Publisher's Synopsis
The raw material for these vignettes came from hundreds of interviews with Soviet refugees, conducted by the Harvard Refugee Interview Project in 1950-1951. These data were later supported by work at the Harvard Russian Research Center and at the M.I.T. Center for International Studies, and from information from the Soviet press.
These nine Soviet portraits are of role-types of Russians in the middle ranks of Soviet society in the post-war era. Dr. Bauer believes that this is the crucial group to examine in order to appreciate the problems of social control in the Soviet Union. Members of this group respond to a pattern of more limited incentives and personal motives. At the same time, the contributions of these people are of first importance to the functioning of the Soviet system, and the degree of skill required of them is considerable.
Nine Soviet Portraits is a study of how these individuals live in a totalitarian society, of the mechanisms of accommodation which they adopt in an almost impossible situation. This book introduces to the general reader some of the basic social and psychological dynamics of Soviet society.

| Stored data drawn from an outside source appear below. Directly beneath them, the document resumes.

iridium trifluoride (R-3c, #167), Cs at an interstitial site by ML-HSE06 (remark: further charges may be stable) => (+/0) donor level above the valence band 1.80 eV
ordered Mg0.75Zn0.25O (Pmmm, #47), Cl at the O position by ML-r²SCAN with HSE06 band edges (remark: further charges may be stable) => (+/0) donor level above the valence band 4.89 eV
MoSe2 (P63/mmc), F on Se's site by ML-HSE06 (remark: further charges may be stable) => (+/0) donor level above the valence band 0.61 eV
Cu2SiSe3 (Cc, #9), Mg at the Cu position by ML-HSE06 (remark: further charges may be stable) => (+/0) donor level above the valence band 1.36 eV
ordered MgSn0.5Ge0.5N2 (Pmn2_1, #31), O at the N position by ML-r²SCAN with HSE06 band edges (remark: further charges may be stable) => (+/0) donor level above the valence band 2.69 eV
barium zirconium borate (P2_1/m, #11), Cl at the O position by ML-r²SCAN with HSE06 band edges (remark: further charges may be stable) => (+/0) donor level above the valence band 4.61 eV
beta-ytterbium disilicate, Yb-on-Si antisite by ML-HSE06 (remark: further charges may be stable) => (+/0) donor level above the valence band 0.76 eV
GeS2 (P21/c), S on Ge's site by ML-HSE06 (remark: further charges may be stable) => (+/0) donor level above the valence band 1.20 eV
potassium sulfide (P6_3mc, #186), K interstitial by ML-r²SCAN+rVV10 with HSE06 band edges (remark: further charges may be stable) => (+/0) donor level above the valence band 3.17 eV
Al10In28GaN39 (I-4, #82), C at the N position by ML-r²SCAN with HSE06 band edges (remark: further charges may be stable) => (+/0) donor level above the valence band 0.46 eV
Ti3O3N2 (Cmcm), S on N's site by ML-HSE06 (remark: further charges may be stable) => (+/0) donor level above the valence band 2.83 eV
barium nickelate (P6_3/mmc, #194), Y at the Ba position by ML-r²SCAN with HSE06 band edges (remark: further charges may be stable) => (+/0) donor level above the valence band 2.30 eV
lanthanum zirconate (C2/m, #12), Ca at the La position by ML-r²SCAN with HSE06 band edges (remark: further charges may be stable) => (+/0) donor level above the valence band 0.69 eV
alpha-pentalithium aluminate, Cl at the O position by ML-HSE06 (remark: further charges may be stable) => (+/0) donor level above the valence band 5.82 eV
Sr2MgBiSb (Cmc21), Fe on Mg's site by ML-r²SCAN+rVV10 with HSE06 band edges (remark: further charges may be stable) => (+/0) donor level above the valence band 0.14 eV
Li5ClO6 (P4/mmm), interstitial Li by ML-r²SCAN with HSE06 band edges (remark: further charges may be stable) => (+/0) donor level above the valence band 3.09 eV
MnInAlS4 (I-4, #82), S-on-Al antisite by ML-HSE06 (remark: further charges may be stable) => (+/0) donor level above the valence band 1.09 eV
Mg2Ta2O7 (P2_1/c, #14), Ti at the Ta position by ML-HSE06 (remark: further charges may be stable) => (+/0) donor level above the valence band 0.77 eV
RbHfS2Cl (P21/m), Cl vacancy by ML-r²SCAN with HSE06 band edges (remark: further charges may be stable) => (+/0) donor level above the valence band 2.52 eV
magnesium selenide (P6_3mc, #186), vanadium at the Mg position by ML-r²SCAN+rVV10 with HSE06 band edges (remark: further charges may be stable) => (+/0) donor level above the valence band 1.93 eV
V2Te2O9 (P21/c), Cl on O's site by ML-r²SCAN with HSE06 band edges (remark: further charges may be stable) => (+/0) donor level above the valence band 2.15 eV
Bi2Si4O11 (P1, #1), I at the O position by ML-HSE06 (remark: further charges may be stable) => (+/0) donor level above the valence band 3.70 eV
Zn3(SbO4)2 (P2_1/c, #14), Cl at the O position by ML-HSE06 (remark: further charges may be stable) => (+/0) donor level above the valence band 3.04 eV
Rb8Li8Mg7CoO16 (Cm, #8), Co interstitial by ML-r²SCAN with HSE06 band edges (remark: further charges may be stable) => (+/0) donor level above the valence band 2.77 eV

Not all of the characters or the concepts in this volume will be foreign to the reader. The reader will discover many familiar personalities and situations in these sketches. The Soviet Union is a modern industrial society, and all industrial societies have features in common. This is what makes Nine Soviet Portraits such fascinating reading: it gives compelling insights into the men and women who live behind the Iron Curtain and the social and psychological dynamics which motivate them, and offers an unusual perspective in which to view our own society.